## WHAT IS EXPECTED
Produce an exact copy of the lines from the line containing "ordered WS0.5Se1.5, No." through the last line of the entries below, and only those lines.

## Dataset entries
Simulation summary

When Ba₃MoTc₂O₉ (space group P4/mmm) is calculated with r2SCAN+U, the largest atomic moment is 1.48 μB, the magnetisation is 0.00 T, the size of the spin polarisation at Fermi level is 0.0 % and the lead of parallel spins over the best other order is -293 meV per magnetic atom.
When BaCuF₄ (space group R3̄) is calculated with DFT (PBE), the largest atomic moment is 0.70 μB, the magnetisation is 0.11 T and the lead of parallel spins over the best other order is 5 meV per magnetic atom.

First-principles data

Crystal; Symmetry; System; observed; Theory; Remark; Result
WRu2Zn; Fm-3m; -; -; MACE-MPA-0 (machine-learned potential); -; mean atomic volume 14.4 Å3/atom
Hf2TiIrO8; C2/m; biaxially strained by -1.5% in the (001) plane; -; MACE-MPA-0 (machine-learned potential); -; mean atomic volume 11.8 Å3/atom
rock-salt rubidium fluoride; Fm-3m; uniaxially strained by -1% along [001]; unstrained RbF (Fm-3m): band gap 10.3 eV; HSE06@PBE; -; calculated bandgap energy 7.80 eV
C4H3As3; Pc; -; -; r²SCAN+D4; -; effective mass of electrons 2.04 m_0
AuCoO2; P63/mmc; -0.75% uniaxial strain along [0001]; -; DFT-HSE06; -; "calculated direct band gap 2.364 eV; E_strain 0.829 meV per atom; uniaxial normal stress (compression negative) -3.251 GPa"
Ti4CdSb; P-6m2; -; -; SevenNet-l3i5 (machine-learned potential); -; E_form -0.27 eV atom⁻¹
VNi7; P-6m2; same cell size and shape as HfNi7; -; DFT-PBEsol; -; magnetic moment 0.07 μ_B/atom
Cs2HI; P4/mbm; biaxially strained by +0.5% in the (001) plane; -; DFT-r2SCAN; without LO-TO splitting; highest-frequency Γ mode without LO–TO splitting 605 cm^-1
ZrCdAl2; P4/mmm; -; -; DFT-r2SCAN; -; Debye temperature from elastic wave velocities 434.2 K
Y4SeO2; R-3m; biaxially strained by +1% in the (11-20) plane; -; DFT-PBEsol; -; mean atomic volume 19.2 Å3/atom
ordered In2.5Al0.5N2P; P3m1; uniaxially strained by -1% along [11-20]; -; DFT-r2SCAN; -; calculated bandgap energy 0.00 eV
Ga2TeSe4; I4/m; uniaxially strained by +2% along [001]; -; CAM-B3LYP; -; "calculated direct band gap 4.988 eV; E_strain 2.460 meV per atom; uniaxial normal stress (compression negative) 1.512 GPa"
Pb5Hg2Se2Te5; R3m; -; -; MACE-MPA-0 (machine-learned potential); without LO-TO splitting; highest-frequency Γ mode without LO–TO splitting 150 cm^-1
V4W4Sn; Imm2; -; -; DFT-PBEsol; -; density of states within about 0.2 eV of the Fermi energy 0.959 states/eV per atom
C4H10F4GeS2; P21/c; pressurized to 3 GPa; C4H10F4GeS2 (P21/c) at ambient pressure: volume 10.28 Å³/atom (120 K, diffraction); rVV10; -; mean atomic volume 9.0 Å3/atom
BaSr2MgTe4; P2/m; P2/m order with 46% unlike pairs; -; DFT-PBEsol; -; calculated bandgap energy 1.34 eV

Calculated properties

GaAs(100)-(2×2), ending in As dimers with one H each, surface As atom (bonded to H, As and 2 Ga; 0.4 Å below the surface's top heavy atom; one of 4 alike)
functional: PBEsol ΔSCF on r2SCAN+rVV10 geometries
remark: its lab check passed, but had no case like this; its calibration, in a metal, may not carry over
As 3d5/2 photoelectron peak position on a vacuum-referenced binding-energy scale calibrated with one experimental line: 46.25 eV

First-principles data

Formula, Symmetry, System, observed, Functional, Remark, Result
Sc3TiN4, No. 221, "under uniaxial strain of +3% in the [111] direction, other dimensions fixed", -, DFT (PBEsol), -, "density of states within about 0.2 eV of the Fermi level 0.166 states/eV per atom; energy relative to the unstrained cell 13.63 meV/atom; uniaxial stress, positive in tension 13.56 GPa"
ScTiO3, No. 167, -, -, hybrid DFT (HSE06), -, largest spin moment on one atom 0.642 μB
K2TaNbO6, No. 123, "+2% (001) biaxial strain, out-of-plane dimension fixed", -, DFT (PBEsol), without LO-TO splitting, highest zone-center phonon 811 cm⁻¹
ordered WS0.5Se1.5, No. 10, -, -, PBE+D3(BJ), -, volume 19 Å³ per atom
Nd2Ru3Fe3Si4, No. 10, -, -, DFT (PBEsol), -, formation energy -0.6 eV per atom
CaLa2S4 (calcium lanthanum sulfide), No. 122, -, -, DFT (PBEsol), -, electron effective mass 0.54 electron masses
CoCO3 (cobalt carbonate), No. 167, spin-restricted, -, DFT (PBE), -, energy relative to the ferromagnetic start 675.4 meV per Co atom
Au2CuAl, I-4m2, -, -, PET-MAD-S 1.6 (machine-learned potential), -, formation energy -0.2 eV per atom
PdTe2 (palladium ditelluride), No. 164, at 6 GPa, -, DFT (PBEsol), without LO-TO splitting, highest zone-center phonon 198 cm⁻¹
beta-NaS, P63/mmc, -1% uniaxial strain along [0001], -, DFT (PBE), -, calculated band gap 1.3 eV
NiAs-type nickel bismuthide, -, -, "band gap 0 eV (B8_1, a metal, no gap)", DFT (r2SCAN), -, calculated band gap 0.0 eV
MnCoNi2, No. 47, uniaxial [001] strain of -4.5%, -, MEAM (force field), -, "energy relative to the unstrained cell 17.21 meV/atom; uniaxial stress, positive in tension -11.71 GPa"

## SOLUTION
ordered WS0.5Se1.5, No. 10, -, -, PBE+D3(BJ), -, volume 19 Å³ per atom
Nd2Ru3Fe3Si4, No. 10, -, -, DFT (PBEsol), -, formation energy -0.6 eV per atom
CaLa2S4 (calcium lanthanum sulfide), No. 122, -, -, DFT (PBEsol), -, electron effective mass 0.54 electron masses
CoCO3 (cobalt carbonate), No. 167, spin-restricted, -, DFT (PBE), -, energy relative to the ferromagnetic start 675.4 meV per Co atom
Au2CuAl, I-4m2, -, -, PET-MAD-S 1.6 (machine-learned potential), -, formation energy -0.2 eV per atom
PdTe2 (palladium ditelluride), No. 164, at 6 GPa, -, DFT (PBEsol), without LO-TO splitting, highest zone-center phonon 198 cm⁻¹
beta-NaS, P63/mmc, -1% uniaxial strain along [0001], -, DFT (PBE), -, calculated band gap 1.3 eV
NiAs-type nickel bismuthide, -, -, "band gap 0 eV (B8_1, a metal, no gap)", DFT (r2SCAN), -, calculated band gap 0.0 eV
MnCoNi2, No. 47, uniaxial [001] strain of -4.5%, -, MEAM (force field), -, "energy relative to the unstrained cell 17.21 meV/atom; uniaxial stress, positive in tension -11.71 GPa"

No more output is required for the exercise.